Crypto activities will carry a 30% tax rate.
Government of India in its Budget for Financial Year 2022-23 announced the taxation regime for crypto assets.
It means that the Government does not plan to ban cryptocurrency. Taxation is a major step towards regulation.
Moreover, regulators are adopting blockchain, which will power the upcoming Central Bank Digital Currency (CBDC) to be issued by the Reserve Bank of India (RBI). The CBDC will be rolled out in the Financial Year 2022-23.
Tax Regime on Crypto
Minister of Finance, Ms. Nirmala Sitharaman proposed that any income from the transfer of any Virtual Digital Asset shall be taxed at a rate of 30%. This may not concern those with incomes above INR 10 lakh per annum as they already pay the same tax rate.

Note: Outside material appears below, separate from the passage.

"disagree": 3, "too_close_to_tell": 3}, "on_each_pair's_order": {"agree": 58, "disagree": 1, "too_close_to_tell": 7}}, "HSE06-D3(BJ) against r²SCAN+rVV10": {"on_each_member's_sign": {"agree": 11, "disagree": 0, "too_close_to_tell": 1}, "on_each_pair's_order": {"agree": 59, "disagree": 0, "too_close_to_tell": 7}, "mean_difference": 0.0117, "mean_absolute_difference_as_percent_of_the_mean_size": 10.6, "mean_absolute_difference_in_changes_between_members_as_percent_of_their_mean_size": 9.4}, "rev-vdW-DF2 against r²SCAN+rVV10": {"on_each_member's_sign": {"agree": 11, "disagree": 0, "too_close_to_tell": 1}, "on_each_pair's_order": {"agree": 62, "disagree": 0, "too_close_to_tell": 4}, "mean_difference": 0.0233, "mean_absolute_difference_as_percent_of_the_mean_size": 7.1, "mean_absolute_difference_in_changes_between_members_as_percent_of_their_mean_size": 3.2}, "RPBE against r²SCAN+rVV10": {"on_each_member's_sign": {"agree": 7, "disagree": 3, "too_close_to_tell": 2}, "on_each_pair's_order": {"agree": 61, "disagree": 0, "too_close_to_tell": 5}, "mean_difference": 0.479, "mean_absolute_difference_as_percent_of_the_mean_size": 144.8, "mean_absolute_difference_in_changes_between_members_as_percent_of_their_mean_size": 17.4}, "ωB97M-V on a cluster against r²SCAN+rVV10": {"on_each_member's_sign": {"agree": 8, "disagree": 0, "too_close_to_tell": 1}, "on_each_pair's_order": {"agree": 34, "disagree": 0, "too_close_to_tell": 2}, "mean_difference": -0.0444, "mean_absolute_difference_as_percent_of_the_mean_size": 11.4, "mean_absolute_difference_in_changes_between_members_as_percent_of_their_mean_size": 7.9}, "CCSD(T) on a cluster against r²SCAN+rVV10": {"on_each_member's_sign": {"agree": 2, "disagree": 0}, "on_each_pair's_order": {"agree": 1, "disagree": 0}, "mean_difference": 0.03, "mean_absolute_difference_as_percent_of_the_mean_size": 11.3, "mean_absolute_difference_in_changes_between_members_as_percent_of_their_mean_size": 11.3}}}]}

She added that no deduction in respect of any expenditure shall be allowed while computing the income, except the cost of acquisition. So, you may not be able to save taxes on crypto by showing any expenditure upon your net income.

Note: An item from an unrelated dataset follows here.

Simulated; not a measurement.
{"formula": "Ac2MgHfS6", "space_group": "P2_1/c", "property": "orbital make-up of the electronic states", "method": {"name": "r²SCAN, with Löwdin's projections of the states", "program": "our DFT code", "known_error": "In our tests on 61 crystals, our DFT code and VASP agreed within 0.05 eV on a centre and 1 point on a share nine times in ten, but another choice of orbitals often changes a share by 10 to 60% of itself, and typically moves a centre by 0.1 eV, or by 0.3 for an early metal's d and 0.7 for a metal's p."}, "notes": ["Our DFT code projects the states on free atoms' orbitals, made orthogonal by Löwdin's method, and our own script averages over energy, so counts and shares are approximate.", "A shell's centre is the mean energy of the middle 80% of its filled states, over all its element's atoms, and its marks are the means around their 10% and 90% points. Its count includes its share of the bonds, so a formally empty shell has one too.", "The shares of the highest filled and the lowest empty state are means over any states that are degenerate with them. Those within 0.3 eV can differ, since a flatter band nearby can outweigh that state.", "The rest of the states lies in shells that aren't named, such as most elements' outer s, or in no orbital, as between the atoms. Most metals' empty p shells aren't projected on, so their neighbours' counts and shares take in part of that weight.", "The d shell of Ac is wide enough to take in part of the neighbours' states, so its weight in the filled states can be too high.", "The f shell of Ac is empty in the free atom, so its count is mixed in from other states, and its weight in the filled states depends much on the projection.", "r²SCAN puts the empty f levels of Ac too low, so their share of the lowest empty states can be too high.", "These states are calculated without spin–orbit coupling, which would split Hf 5d.", "The remaining notes are on the crystal's structure and ground state.", "The gap in r²SCAN is typically 20 to 30% too narrow, by our tests."], "structure": {"cell": {"a": 6.728, "b": 7.266, "c": 11.789, "beta": 124.45}, "sites": [["Mg", "2a", 0, 0, 0], ["Ac", "4e", 0.2228, 0.0859, 0.7489], ["Hf", "2d", 0.5, 0, 0.5], ["S", "4e", 0.1429, 0.1895, 0.4509], ["S", "4e", 0.2653, 0.6982, 0.4505], ["S", "4e", 0.3483, 0.0201, 0.2503]], "relaxed_in": "r²SCAN", "starting_structure": "a calculated one from the Alexandria database"}, "values": {"filled_shells": {"Ac 6d": {"electrons_per_atom": 1.7, "centre_eV": null, "lower_mark_eV": null, "upper_mark_eV": -1.0}, "Ac 5f": {"electrons_per_atom": 0.5, "centre_eV": -3.05, "lower_mark_eV": -11.4, "upper_mark_eV": -0.6}, "Hf 5d": {"electrons_per_atom": 2.6, "centre_eV": null, "lower_mark_eV": null, "upper_mark_eV": -1.5}, "S 3p": {"electrons_per_atom": 4.8, "centre_eV": -1.94, "lower_mark_eV": -3.7, "upper_mark_eV": -0.5}}, "shares_within_0.3_eV_of_the_valence_band_top_percent": {"S 3p": 93, "Ac 6d": 2, "Ac 5f": 2, "Hf 5d": 1, "the rest": 3}, "shares_within_0.3_eV_of_the_conduction_band_bottom_percent": {"Hf 5d": 57, "Ac 6d": 16, "S 3p": 12, "Ac 5f": 6, "the rest": 9}, "shares_of_the_highest_filled_state_percent": {"S 3p": 97, "Ac 6d": 1, "the rest": 2}, "shares_of_the_lowest_empty_state_percent": {"Hf 5d": 49, "Ac 6d": 30, "S 3p": 9, "Ac 5f": 3, "the rest": 8}}, "ground_state": {"method": "r²SCAN", "program": "our DFT code", "energy_above_hull_meV_per_atom": 0, "magnetic_order": "none"}, "notes_on_the_results": {"notes": ["Part of Ac 6d lies far down, among the s bands, which pull its lower mark down to −11.7 eV, and can pull its centre too, which comes out at −3.97 eV, so neither is given as a value.", "Part of Hf 5d lies far down, among the s bands, which pull its lower mark down to −11.4 eV, and can pull its centre too, which comes out at −3.56 eV, so neither is given as a value.", "Energies are from the valence-band top, and states are counted down to −12 eV, or −17 for Ac 6d, Hf 5d and S 3p. A shell may have gaps between its marks, so its centre is a mean and needn't be a level. Weight in a distant band can pull a mark far out, and the centre too."]}, "run_times": {"this_property": ["Our DFT code, r²SCAN single point with density of states (20 atoms, 48 k-points, 432-point k-mesh for the density of states): 99 s on 16 vCPUs (Intel Xeon)."]}}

Further, the loss from the transfer of Virtual Digital Asset cannot be set off against any other income.
Other than income arising from crypto, a Tax Deduction at Source (TDS) shall be levied on payments made in relation to transfer of Virtual Assets at the rate of 1% of such consideration above a monetary threshold.
Gift of Virtual Asset is also proposed to be taxed at the receiver’s end.
Questions Needed to be Answered Further
Some questions are arising out of the statements made by the Minister of Finance. To have a clear picture they are needed to be answered.
It needs to be known what is the definition of a transfer.
Regarding the Gift Tax, will airdrops be considered a ‘gift’ or ‘income’? Gifts up to INR 50,000 in a year are exempt from Gift Tax.
The complete draft proposal will clear out all the ambiguities.
Possible Implications of the Tax Regime
Many retail investors may be tempted to move to other financial markets such as stocks.
Moreover, some crypto community members believe that crypto investors could move their assets to foreign crypto exchanges or Decentralized Exchanges (DEX).
Freelancers who get paid in crypto from domestic or overseas clients will also be hurt. Moreover, this tax regime will force crypto entrepreneurs to move their headquarters to overseas locations with a more favourable regime.
A tax regime on a certain activity means activity is recognized by the Government. However, a higher tax rate means the Government is dissuading people from carrying out that activity. The same is the case with crypto. Government of India has expressed its disapproval of crypto in past on the grounds that it undermines the sovereign currency of the country. Nevertheless, the Web3 community must be glad that regulatory clarity is imminent.